==== PASSAGE PROVIDED ====

The Plate – National Geographic
by Maryn McKenna

Source: David Joyce

Every year, in the world of food, there are great cookbooks—slim volumes or glossy tomes that, at their best, not only teach us new dishes but escort us into new worlds.

But this year, unusually, was also a wonderful year for books about aspects of food policy and culture. Below, I’ve picked five that especially resonated with me, books that critically or delightfully examined things that I either wanted to know more about, or knew nothing about and needed to be educated on.

If you’re still gift-shopping—and who isn’t?—you should consider them. For yourself, even. Don’t you deserve a gift? You do.

(Disclosure note: The world of food-policy writers is a pretty small one, so I am connected in some manner to each of the authors below, by work assignments or friendly chat or because we spoke at the same event. I don’t think that affected my judgment, but fair warning.)

Raise: What 4-H Teaches 7 Million Kids
Written by Kiera Butler
UC Press

I lived for five years in Minnesota and, like everyone else in the state, trekked every year to the sprawling State Fair—where I’d always see, and always be curious about, the solemn, competent kids from the local 4-H clubs, often handling animals much bigger than they were. Butler, a senior editor at Mother Jones, encounters 4-H during her own attempts at backyard bird-raising, and goes in search of 4-H kids in California, looking for a imagined “real 4-H’er” in overalls and cowboy boots. She tells a charming, funny narrative in which she’s candid about her own ignorance of farming, and respectful of the teens she ends up meeting, who are raising animals to compete in local county fairs. She scrutinizes 4-H’s corporate relationships—Monsanto and Cargill are among its donors—and questions the pressures that lead the kids to feed their animals legal but questionable supplements. Ultimately, she sees in 4-H a program that could help train the needed next generation of farmers, and help the rest learn more about what it takes to grow our food.

====

## WHAT TO WORK ON
According to the article on food policy books, in which state does Kiera Butler go looking for 4-H kids?

==== RAW DATA ====

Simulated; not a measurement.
{"formula": "SrCaMg2Sn2", "space_group": "P-3m1", "property": "band gap", "method": {"name": "HSE06, without phonons or spin–orbit coupling, but for the values that name the coupling", "program": "dft", "known_error": "In our tests HSE06 closed several narrow gaps, of up to 0.3 eV, and an optical one of 0.75 eV. A zero can also be false where the real crystal has a lower symmetry."}, "structure": {"cell": {"a": 4.942, "c": 8.063}, "sites": [["Sr", "1a", 0, 0, 0], ["Ca", "1b", 0, 0, 0.5], ["Mg", "2d", "1/3", "2/3", 0.3095], ["Sn", "2d", "1/3", "2/3", 0.7322]], "relaxed_in": "r²SCAN", "starting_structure": "a calculated one from the Alexandria database"}, "values": {"band_gap_eV": 0.0, "band_gap_with_spin_orbit_eV": 0.0}, "ground_state": {"method": "r²SCAN", "program": "dft", "energy_above_hull_meV_per_atom": 51, "band_gap_eV": 0.0, "band_gap_with_spin_orbit_eV": 0.0, "magnetic_order": "none"}, "notes_on_the_results": {"notes": ["When HSE06 is made self-consistent with spin–orbit coupling, there is still no gap."]}, "run_times": {"this_property": ["HSE06 single point with band energies (6 atoms, 144 k-points, bands at 1 k-point): 16 s on 16 vCPUs (AMD EPYC).", "r²SCAN+SOC single point with band energies (6 atoms, 196 k-points, with a search for the band edges over many further k-points): 8 s on 16 vCPUs (AMD EPYC).", "HSE06+SOC single point with band energies (6 atoms, 144 k-points, bands at 2 k-points): 3.4 min on 16 vCPUs (AMD EPYC).", "Together these used 60 vCPU-minutes."]}}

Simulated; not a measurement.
{"formula": "Y6Pt2N", "space_group": "P2_1/c", "property": "electric field gradients and quadrupole couplings", "method": {"name": "r²SCAN", "program": "dft", "known_error": "In our tests on 74 crystals, 83 quadrupole couplings of various elements lay typically 10% from the measured ones, and within 25% four times in five, though small ones can be far off."}, "notes": ["The gradients are for atoms at rest. Vzz is the tensor's principal value of largest size. A coupling is the size of eQVzz/h, for the isotope's tabulated quadrupole moment Q (Stone, IAEA, INDC(NDS)-0833, 2021). A site's number counts its element's sites in the structure's order.", "Spin–orbit coupling is left out, which can move the gradients at and beside Pt. In our tests it moved some heavy elements' by next to nothing, and Bi's in Bi₂Se₃ by over half."], "caution": "Some of these results are doubtful; see the notes after them.", "values": {"sites": {"Y1": {"Vzz_1e21_V_per_m2": 7.52, "asymmetry": 0.43}, "Y2": {"Vzz_1e21_V_per_m2": 7.38, "asymmetry": 0.41}, "Y3": {"Vzz_1e21_V_per_m2": 6.53, "asymmetry": 0.4}, "Pt": {"Vzz_1e21_V_per_m2": null}, "N": {"Vzz_1e21_V_per_m2": -0.74, "asymmetry": 0.86, "Vzz_axis": "at 50° to its shortest bond (to Y)", "isotope": "14N", "quadrupole_coupling_size_MHz": 0.367, "highest_NQR_line_MHz": 0.354}}}, "structure": {"cell": {"a": 6.522, "b": 6.978, "c": 11.433, "beta": 123.54}, "sites": [["Y", "4e", 0.1282, 0.0334, 0.241], ["Y", "4e", 0.2403, 0.6989, 0.0587], ["Y", "4e", 0.3589, 0.1818, 0.056], ["Pt", "4e", 0.2898, 0.088, 0.7548], ["N", "2a", 0, 0, 0]], "relaxed_in": "r²SCAN", "starting_structure": "a calculated one from the Alexandria database"}, "ground_state": {"method": "r²SCAN", "program": "dft", "energy_above_hull_meV_per_atom": 24, "magnetic_order": "none"}, "notes_on_the_results": {"notes": ["In 10²¹ V/m², Vzz comes out as +18.9 (asymmetry 0.48) at Pt. That isn't given as a value, since it's what is left of large parts that cancel, on which our codes have disagreed.", "By Löwdin's projections, N's p orbital along the axis of Vzz holds 1.44 electrons, and the two across it 1.43 each on average. These counts move charge from anions to cations, so they compare only between sites with like neighbours, and to about 0.03 electron. In our tests an imbalance of under 0.2 electron followed the gradient poorly.", "At Y1, Y2 and Y3, a coarser mesh of k-points may change the gradient by up to a quarter, or by 0.04 × 10²¹ V/m² where it is small.", "Where the asymmetry is near 1, Vzz's sign and axis say little."]}, "run_times": {"this_property": ["r²SCAN single point with electric field gradients, 2 runs (18 atoms): 17 s (224 k-points) and 39 s (480 k-points) on 16 vCPUs (AMD EPYC).", "r²SCAN single point (18 atoms, 224 k-points): 31 s on 16 vCPUs (AMD EPYC).", "Together these used 23 vCPU-minutes."]}}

3.631, 4.363], [-6.299, 3.632, 4.363], [-2.524, 1.45, 5.908], [-5.033, 1.463, 5.909], [-7.548, 1.455, 5.912], [-3.774, 3.631, 5.909], [-1.256, 3.639, 5.91], [-6.301, 3.635, 5.91], [-5.037, 4.364, 6.372], [-1.261, 2.179, 6.37], [-6.293, 2.183, 6.423], [-3.773, 2.182, 6.432], [-2.517, 4.359, 6.425], [-0.001, 0.004, 6.429], [-5.036, 0.001, 7.89], [-1.26, 2.184, 7.884], [-6.293, 2.183, 8.045], [-2.516, 4.364, 8.047], [-3.773, 2.178, 8.088], [-7.553, 4.365, 8.085], [-3.816, 0.694, 8.466], [-1.265, 0.783, 8.456], [-6.248, 0.709, 8.464], [-2.469, 2.89, 8.458], [-5.038, 2.957, 8.466], [-0.043, 2.878, 8.455], [-5.029, 0.004, 10.196], [-1.252, 2.185, 10.193], [-6.285, 2.185, 10.876], [-2.508, 0.004, 10.875], [-7.547, 0.003, 11.824], [-3.77, 2.183, 11.824], [-5.029, 0.004, 12.659], [-1.252, 2.184, 12.657], [-2.514, 0.002, 13.517], [-6.291, 2.182, 13.517], [-3.773, 2.182, 14.307], [-7.549, 0.002, 14.307], [-1.257, 2.182, 15.193], [-5.034, 0.001, 15.194], [-2.515, 0.001, 16.023], [-6.292, 2.182, 16.023], [-7.553, 0.001, 16.852], [-3.776, 2.181, 16.853], [-1.258, 2.181, 17.739], [-5.034, 0.0, 17.739], [-6.295, 2.18, 18.529], [-2.518, -0.0, 18.529]]}, "structure_relaxed_in_r2scan": {"lattice_angstrom": [[0.0, 4.361, 0.0], [-7.553, 0.0, 0.0], [1.357, -0.723, 34.105]], "species": ["Ga", "Ga", "Rh", "Rh", "Ga", "Ga", "Rh", "Rh", "C", "C", "C", "C", "C", "C", "C", "C", "C", "C", "C", "C", "C", "C", "C", "C", "C", "C", "C", "C", "C", "C", "C", "C", "C", "C", "C", "C", "C", "C", "C", "C", "C", "C", "C", "C", "C", "C", "C", "C", "C", "C", "C", "C", "C", "C", "C", "C", "C", "C", "C", "C", "C", "C", "C", "C", "C", "C", "C", "C", "C", "C", "C", "C", "C", "C", "C", "C", "C", "C", "C", "C", "C", "C", "C", "C", "C", "C", "C", "C", "C", "C", "C", "C", "C", "C", "C", "C", "C", "C", "C", "C", "C", "C", "C", "C", "C", "C", "C", "C", "C", "C", "C", "C", "C", "C", "C", "C", "C", "C", "C", "C", "C", "C", "C", "C", "C", "C", "C", "C", "Rh", "Rh", "Ga", "Ga", "Rh", "Rh", "Ga", "Ga", 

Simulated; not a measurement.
{"formula": "CaAlTaO5", "space_group": "C2/c", "property": "doping limits", "method": {"name": "r²SCAN supercells of the charged native defects, at one k-point, corrected for their size, and set against HSE06's band edges", "program": "VASP 6.6.1, with our DFT code for the band edges and the permittivity, and pydefect 0.10.1 for the correction", "known_error": "Where two crystals' limits differed by 0.75 eV or more, the one with the lower value had reached the higher measured carrier density in 26 of 26 p-type pairs, mostly against three oxides, and 36 of 47 n-type ones, and in wide gaps the limits can be too hopeful by 0.7 eV or more."}, "notes": ["The limits are from vacancies of Ca, Al, Ta and O; interstitial Ca, Al, Ta and O; the antisites O on Ca, O on Al, O on Ta, Ca on O, Al on O, Al on Ca, Ta on O, Ta on Ca, Ta on Al, Ca on Al, Ca on Ta and Al on Ta. Net charges are in brackets, with any spin. With its electrons paired, each is taken at its usual charges, or, if it has none, at growing charges of both signs, up to one that is too great for it, and beyond 4 only as far as its ions' full charges lead. Unpaired electrons are tried where one of those states has a level for them. A listed state needn't be the defect's stable one anywhere in the gap, and at a high charge may include carriers that the host traps beside it. The supercell has 80 atoms, and its images lie 10.3 Å apart. There, at one mean-value k-point, away from Γ, VASP relaxed 163 defect structures with PBEsol, and then, with r²SCAN, each defect's best at each charge that it held. A relaxation stops, often at its first step in the second functional, once it is predicted to gain under 4 meV more in the first or 8 meV in the second, and that gain is counted. One that runs out of steps may have up to 50 meV left. The size correction (after Kumagai and Oba) uses a static permittivity of 12 to 55 by axis.", "A limit is the Fermi level at which the first of these native defects costs nothing, and says nothing of whether a dopant dissolves or is shallow.", "The remaining notes are on the crystal's structure and ground state.", "In a wide-gap oxide of Ti, V, Nb, Ta, Mo or W, the gap in r²SCAN is typically 0 to 15% below the measured edge of absorption, by our tests."], "caution": "Some of these results are doubtful; see the notes after them.", "values": {"host_band_gap_eV": 5.54, "p_type_limit_above_valence_band_eV": 1.81, "n_type_limit_below_conduction_band_eV": 0.67, "growth_for_these_limits": "the best for each doping"}, "structure": {"cell": {"a": 6.719, "b": 8.939, "c": 7.368, "beta": 114.4}, "sites": [["Ca", "4e", 0, 0.3325, 0.25], ["Al", "4e", 0, 0.6835, 0.25], ["Ta", "4a", 0, 0, 0], ["O", "4e", 0, 0.0744, 0.25], ["O", "8f", 0.1037, 0.2038, 0.6128], ["O", "8f", 0.1913, 0.4419, 0.9127]], "relaxed_in": "r²SCAN", "starting_structure": "a calculated one from the Materials Project"}, "ground_state": {"method": "r²SCAN", "program": "our DFT code", "energy_above_hull_meV_per_atom": 7, "magnetic_order": "none"}, "notes_on_the_results": {"notes": ["Aligned by the mean electrostatic potential, HSE06's valence-band top lies 0.76 eV below r²SCAN's, and its conduction-band bottom 0.31 eV above r²SCAN's, whose gap is 4.47 eV with the supercell's settings. These values leave out spin–orbit coupling, which narrows the ground state's gap by 0.05 eV. HSE06 can make a gap this wide too narrow, and both limits too hopeful. In our tests the limits were up to 0.7 eV too hopeful in main-group oxides and nitrides, and the gaps fell shortest in salts, while those of titanates and a tantalate were about right. The chemical potentials are bounded by the crystal's competing phases, calculated in our DFT code with r²SCAN at 0 K, and by O₂ at 1000 K and 1 bar, with free energies from CODATA and the NIST-JANAF tables. Any lower form of its own formula is ignored. These energies put the crystal 7 meV per atom above its competing phases of other formulas, which is within the functional's error, so it is taken as level with them, which narrows the chemical potentials' range or fixes them.", "p-type limit: 1.81 eV, counted from the valence-band top into the gap. With the Fermi level there, Ta on Al (2+) costs nothing. This is with chemical potentials, counted from the elements at 0 K, of −5.95 eV for Ca, −6.62 eV for Al, −8.53 eV for Ta and −1.10 eV for O, in equilibrium with O₂ gas at 1000 K and 1 bar, solid Al₂O₃ from the Materials Project, solid CaTa₂O₆ from the Materials Project and solid Ca₂AlTaO₆ from OQMD. The limit depends on how stable solid Ca₂AlTaO₆ really is, for which only a predicted structure was used.", "In that growth, with the Fermi level at the valence-band top, the formation energies, in the order in which the donors would pin it, are −3.62 eV for Ta on Al (2+), −7.34 eV for Al on O (5+), −2.81 eV for the O vacancy (2+), −3.74 eV for Ta on Ca (3+), −3.66 eV for interstitial Al (3+), −4.64 eV for Ca on O (4+), −5.67 eV for interstitial Ta (5+), −2.16 eV for interstitial Ca (2+), −3.49 eV for Al on O (4+, spin 1/2), −3.61 eV for Ta on O (6+, spin 1/2), −4.13 eV for Ta on O (7+), −2.25 eV for interstitial Ta (4+, spin 1/2), −3.97 eV for Ta on O (8+, spin 1/2), −0.36 eV for Al on Ca (+), −0.89 eV for Ca on O (3+, spin 1/2), −0.14 eV for Ta on Ca (2+, spin 1/2), −0.35 eV for Ta on O (5+), 1.16 eV for Al on O (3+), 1.06 eV for interstitial Al (2+, spin 1/2), 2.52 eV for Ta on O (4+, spin 1/2), 2.48 eV for O on Al (3+), 5.16 eV for O on Ta (4+, spin 1/2), 1.40 eV for Ta on Al (+, spin 1/2), 3.31 eV for O on Al (2+, spin 1/2), 3.70 eV for Ca on O (2+), 1.87 eV for the O vacancy (+, spin 1/2), 3.79 eV for O on Ca (2+), 5.71 eV for O on Ta (3+), 5.73 eV for Ta on O (3+), 2.49 eV for interstitial Ca (+, spin 1/2), 6.06 eV for Al on O (2+, spin 1/2), 6.70 eV for O on Ta (2+, spin 1/2), 4.57 eV for O on Ca (+, spin 1/2), 4.59 eV for O on Al (+, spin 1), 9.30 eV for Ta on O (2+, spin 1/2), 8.44 eV for Ca on O (+, spin 1/2), 8.56 eV for O on Ta (+, spin 1), 10.32 eV for Al on O (+) and 13.38 eV for Ta on O (+). Where a defect costs more at a greater charge, by these energies it never takes that charge with the Fermi level in the gap. For a lower form of Ta on O (7+) there is only a rough estimate from PBEsol, by which it would pin the Fermi level later. Ta on Al (2+) has 4 O at 1.85 to 1.87 Å, where Al had 4 O at 1.76 Å.", "n-type limit: 0.67 eV, counted from the conduction-band bottom into the gap. With the Fermi level there, Al on Ta (2−) costs nothing. This is with chemical potentials, counted from the elements at 0 K, of −2.53 eV for Ca, −1.50 eV for Al, 0.00 eV for Ta and −4.51 eV for O, in equilibrium with elemental Ta, solid Al₂O₃ from the Materials Project, solid CaTa₂O₆ from the Materials Project and solid Ca₂AlTaO₆ from OQMD. The limit depends on how stable solid Ca₂AlTaO₆ really is, for which only a predicted structure was used.", "In that growth, with the Fermi level at the conduction-band bottom, the formation energies, in the order in which the acceptors would pin it, are −1.34 eV for Al on Ta (2−), −0.96 eV for the Ca vacancy (2−), −0.89 eV for the Al vacancy (3−), −0.30 eV for Ca on Ta (3−), −0.18 eV for interstitial O (2−), −0.33 eV for O on Ca (4−), 0.44 eV for O on Al (5−), 1.54 eV for the Ta vacancy (5−), 2.57 eV for O on Al (4−, spin 1/2), 2.42 eV for O on Ca (3−, spin 1/2), 1.10 eV for Ca on Al (−), 4.54 eV for the Ta vacancy (4−, spin 1/2), 6.52 eV for O on Ta (5−), 4.37 eV for O on Al (3−), 2.93 eV for the Al vacancy (2−, spin 1/2), 3.65 eV for Ca on Ta (2−, spin 1/2), 5.55 eV for Al on O (3−), 6.25 eV for Ta on O (3−), 9.16 eV for O on Ta (4−, spin 1/2), 4.84 eV for O on Ca (2−), 2.70 eV for Al on Ta (−, spin 1/2), 5.46 eV for Al on O (2−, spin 1/2), 5.89 eV for Ta on O (2−, spin 1/2), 3.05 eV for interstitial O (−, spin 1/2), 6.57 eV for Ca on O (2−), 7.88 eV for O on Al (2−, spin 1/2), 12.29 eV for O on Ta (3−), 4.35 eV for the Ca vacancy (−, spin 1/2), 5.49 eV for Al on O (−), 5.70 eV for Ta on O (−), 5.90 eV for Ca on O (−, spin 1/2), 15.04 eV for O on Ta (2−, spin 1/2), 8.36 eV for O on Ca (−, spin 1/2), 11.56 eV for O on Al (−) and 18.66 eV for O on Ta (−, spin 1). Where a defect costs more at a greater charge, by these energies it never takes that charge with the Fermi level in the gap. For a lower form of O on Al (5−) and O on Ta (7−) there is only a rough estimate from PBEsol, by which each would pin the Fermi level later. Al on Ta (2−) has 6 O at 1.89 to 1.98 Å, where Ta had 6 O at 1.96 to 2.00 Å.", "O on Ca (4+), O on Ca (3+) and O on Al (4+) are left out, since each doesn't hold that charge here, and takes electrons from the valence band or from distant atoms. Ca on O (4−) and Ca on O (3−) are left out, since each doesn't hold that charge here, and gives electrons to the conduction band or to distant atoms. Whether a defect holds a charge was tested only in PBEsol or r²SCAN, so a state that is left out might be held with the Fermi level between r²SCAN's band edge and HSE06's. A hole or an electron in a wide orbital that is made of a band's own states is taken to move with that band's edge from r²SCAN to HSE06. The formation energies above include that change, which is 0.76 eV for the Ca vacancy (−, spin 1/2) and 0.63 eV for Ca on O (2−)."]}, "run_times": {"this_property": ["Our DFT code, r²SCAN single point (16 atoms, 48 k-points): 11 s on 4 vCPUs (Intel Xeon Platinum 8488C).", "Our DFT code, HSE06 single point with band energies (16 atoms, 30 k-points, bands at 2 k-points): 37 s on 16 vCPUs (AMD EPYC).", "Our DFT code, r²SCAN single point with band energies (16 atoms, 96 k-points, bands at 4 k-points): 16 s on 4 vCPUs (AMD EPYC).", "Our DFT code, r²SCAN DFPT Γ-point phonons, permittivity and Born charges with their ground state (16 atoms, 48 k-points, further k-points of its own for the field's response): 32 s on 16 vCPUs (AMD EPYC).", "pydefect, finite-size charge corrections, 240 runs: 2 to 4 s each on 4 vCPUs, summing to 12 min.", "Its runs, timed or not, include those on the perfect crystal, and any on an element, but not those behind its hull of competing phases."]}}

====

## EXERCISE RESULT
California